Conversion, Chapter 1: Something To Live For


1.

I'll never forget the first time I was caught off guard and filled with the Holy Spirit, in the most unexpected of places.

In the way Augustine as a young man had fallen in with the Manichaeans, I was attracted to and adopted the Straight Edge life--a kind of monastic discipline of the underground hardcore music scene. 1990's Straight Edge hardcore was a reaction to the intoxicated nihilism of 1980's punk rock; its tenants rest on three main pillars--no alcohol, no drugs, no promiscuity--a kind of secular moral code. Adherents marked black X's on their hands as a sign of their discipline. Music was the religion, and Straight Edge was the praxis. It gave us something to live for.

It was 1997, my junior year of high school, and I was at a basement hardcore show at a church in Lansdale. Sets were fast and furious, adrenalin was pumping everywhere, the guttural energy intense. The crowd was drenched in sweat from moshing and panting when a bearded middle aged man came on stage.

He was a preacher, I assumed the pastor of the church where we were. He wasn't lame, and he had a few words to say, though I didn't remember what they were exactly. What I do remember was him extending his hand over the crowd, and praying.

I was not expecting this, nor did I sign up for this, but I also wasn't opposed to it. It's hard to describe, but as he prayed over the crowd I felt a kind of rush, like a wind or something--not physical, but in my spirit--and a tightening conviction that there was a kind of vague and unnamable void in me. It was Introduction to One's Own Sinfulness 101. The preacher invited anyone who wanted to learn more about Jesus after the show to talk to him. So I did.

I don't remember anything he said specifically, but he prayed over me and I started crying, which was weird. I can't describe it--I just knew I was a "sinner" like he said, though I didn't know what sin was, that that was really the foundation to build on, that nothing could really happen without laying that first stone down. He offered to follow up with me, and I gave him my phone number.

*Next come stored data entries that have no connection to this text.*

Relaxed crystal structures

KClO3 (P21/m), relaxed in r2SCAN:
{"group": "P2_1/m", "cell": {"a": 4.656, "b": 5.569, "c": 6.905, "beta": 107.95}, "sites": [["K", "2e", 0.1487, 0.25, 0.2895], ["Cl", "2e", 0.4457, 0.25, 0.8259], ["O", "2e", 0.7818, 0.25, 0.8815], ["O", "4f", 0.3379, 0.035, 0.6949]]}
Al 4.869 -3.197 6.91
Al 1.738 -12.714 7.234
Al -4.075 -11.165 7.238
Al -4.075 -8.062 7.238
Al 1.738 -6.521 7.233
Al -0.335 -4.808 7.199
Al 1.709 -9.617 7.26
Co -3.441 -4.802 7.611
N 1.619 -4.809 8.165
N 1.824 -11.196 8.299
N 1.823 -8.038 8.299
N -1.423 -11.2 8.78
N -1.423 -8.03 8.777
N -1.454 -4.809 8.754

Co in place of one Al atom (Al26CoN36Sc9, charge -2, atomic moments summing to 2 μB), loosely relaxed in r2SCAN:
72
Lattice="0 -9.616 0 8.8604 0 4.8886 -8.485 -4.808 4.9066" pbc="T T T"
N 0.019 -7.977 1.223
N 0.057 -4.812 1.241
N 0.019 -1.649 1.224
Al 1.738 -8.034 2.017
Al 1.752 -4.811 2.039
Al 1.739 -1.588 2.017
Al -1.389 -8.003 2.41
Al -1.394 -4.812 2.406
Al -1.389 -1.62 2.41
Co 4.233 -9.617 2.575
N -1.271 -9.619 3.402
N -1.292 -6.404 3.424
N 4.531 -4.812 3.38
N -1.293 -3.22 3.425
N 4.574 -7.852 3.47
N 4.574 -1.772 3.472
N -4.528 -9.618 3.897
N 7.102 -9.619 3.927
N 1.222 -8.006 3.868
N -4.535 -6.409 3.875
N 1.264 -4.81 3.894
N -4.536 -3.212 3.875
N 1.221 -1.614 3.868
Al -5.432 -11.228 4.404
Al 0.35 -9.618 4.39
Al -5.43 -8.008 4.404
Al 6.165 -8.01 4.408
Al 0.34 -6.411 4.406
Al -5.466 -4.811 4.374
Al 6.142 -4.811 4.383
Al 0.339 -3.21 4.406
Al 6.165 -1.612 4.408
Sc 3.098 -11.168 4.813
Sc 3.099 -8.065 4.814
Sc -8.466 -11.211 4.909
Sc -2.699 -9.62 4.884
Sc -8.466 -8.029 4.908
Sc -2.724 -6.383 4.941
Sc 3.112 -4.81 4.881
Sc -2.726 -3.241 4.942
Sc -8.376 -4.813 4.957
N -2.627 -11.205 6.106
N 3.147 -9.618 6.133
N -2.627 -8.034 6.106
N 3.135 -6.432 6.081
N -2.609 -4.812 6.133
N 3.135 -3.189 6.08
N -6.058 -4.811 6.169
N -5.801 -11.219 6.336
N -0.004 -9.618 6.332
N -5.801 -8.019 6.337
N -0.017 -6.424 6.335
N 5.756 -4.81 6.32
N -0.017 -3.197 6.336
N 5.775 -8.017 6.357
N 5.774 -1.602 6.357
Al -0.949 -11.217 6.928
Al 4.825 -9.618 6.92
Al -0.948 -8.019 6.929
Al 4.811 -6.426 6.906
Al 4.81 -3.194 6.907
Al -0.959 -4.811 6.962
Al -4.066 -11.205 7.288
Al 1.715 -9.619 7.278
Al -4.066 -8.035 7.288
Al 1.704 -6.423 7.252
Al 1.704 -3.2 7.252
N 1.794 -4.811 8.224
N 1.813 -11.224 8.294
N 1.814 -8.014 8.294
N -1.402 -11.201 8.787
N -1.402 -8.036 8.788

Ga 0.612 7.956 5.05
O 4.899 2.934 5.138
O 8.441 7.819 5.051
O 5.538 12.226 5.07
Ga 9.46 3.871 5.301
O 10.97 2.746 5.452
O 3.701 5.852 5.587
O 0.76 6.2 5.556
Zn 1.677 0.345 5.662
O 1.321 3.274 5.863
Ga 2.095 4.995 5.921
O 0.858 11.204 5.884
O 10.511 12.352 5.869
Zn 4.82 1.245 6.027
O 6.643 9.776 6.08
Ga 6.372 3.775 6.209
O 3.664 9.701 6.291
Zn 11.775 10.399 6.333
Ga 6.505 11.581 6.5
Ga 10.944 1.297 6.577
O 9.819 9.813 6.643
O 3.224 0.56 6.699
O 8.382 4.158 6.737
Ga 9.162 8.096 6.697
O 0.086 8.703 6.688
O 6.507 2.055 6.977
O 8.031 12.414 6.988
O 10.558 6.88 7.054
O 0.02 1.194 7.167
Ga 4.492 6.176 7.236
Ga 5.183 9.322 7.242
Zn 1.95 10.087 7.173
O 5.756 7.488 7.272
Ga 9.559 11.449 7.465
O 5.491 4.655 7.607
O 2.145 4.577 7.731
Ga 0.999 2.982 7.773
Zn 9.141 5.55 7.819
Ga 7.902 1.401 7.943
O 9.771 1.546 7.993
Ga 11.913 7.718 8.038
O 5.392 11.273 7.97
O 11.471 11.369 8.149
O 8.261 7.379 8.232
O 12.063 3.524 8.508
O 3.331 6.897 8.479
Ga 0.078 12.65 8.549
Zn 3.118 0.519 8.584
O 1.646 11.797 8.833
O 1.973 9.227 8.906
O 1.958 2.01 8.97
Ga 1.914 5.87 8.988
O 0.22 6.512 8.963
Ga 6.563 7.575 9.123
O 5.261 9.022 9.171
O 9.075 11.078 9.25
Zn 11 2.208 9.441
Ga 5.909 4.359 9.402
O 11.063 8.515 9.522
O 7.31 0.786 9.578
O 7.553 3.606 9.642
Zn 11.784 5.056 9.609
Ga 3.517 8.482 9.602
O 9.808 5.482 9.679
Zn 10.842 10.447 9.781
Ga 5.008 11.167 9.809
O 5.793 6.097 10.032
Zn 9.365 7.621 10.005
O 12.056 0.695 10.078
O 4.271 0.237 10.202
O 4.731 3.228 10.242
Ga 1.808 10.608 10.289
Zn 5.761 1.59 10.426
Zn 2.774 3.005 10.38
Ga 8.023 12 10.374
O 1.993 4.811 10.481
O 7.571 8.307 10.585
Ga 8.928 4.14 10.657
O 3.608 10.301 10.666
O 6.509 11.069 10.934
O 10.049 2.695 11.066
O 3.433 7.487 11.146
O 12.044 4.991 11.532
O 0.971 9.355 11.453
Ga 0.344 0.675 11.622
Zn 4.58 5.877 11.596
O 11.162 10.533 11.662
O 1.69 1.93 11.836
Zn 11.853 8.68 11.761
Ga 6.814 9.435 11.83
O 1.434 11.886 11.78
Zn 3.271 0.398 11.964
O 8.841 12.417 12.026
Ga 1.24 5.255 12.082
O 10.218 7.552 12.078
Ga 2.182 8.166 12.235
O 6.413 1.574 12.311
O 9.055 4.959 12.348
Ga 10.744 5.802 12.484
O 6.037 4.679 12.598
O 0.827 6.982 12.654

Back home, he did follow up a few days later by phone, and by then I had kind of shaken out of it and said I wasn't really interested but thank you anyway. Besides, I didn't want to have to explain any of this to my parents. A few days later I was back to normal and had forgotten about the whole thing. Until a few months later when I found myself in the wilderness of upstate Pennsylvania, lost, alone, and calling out to an unknown God for help.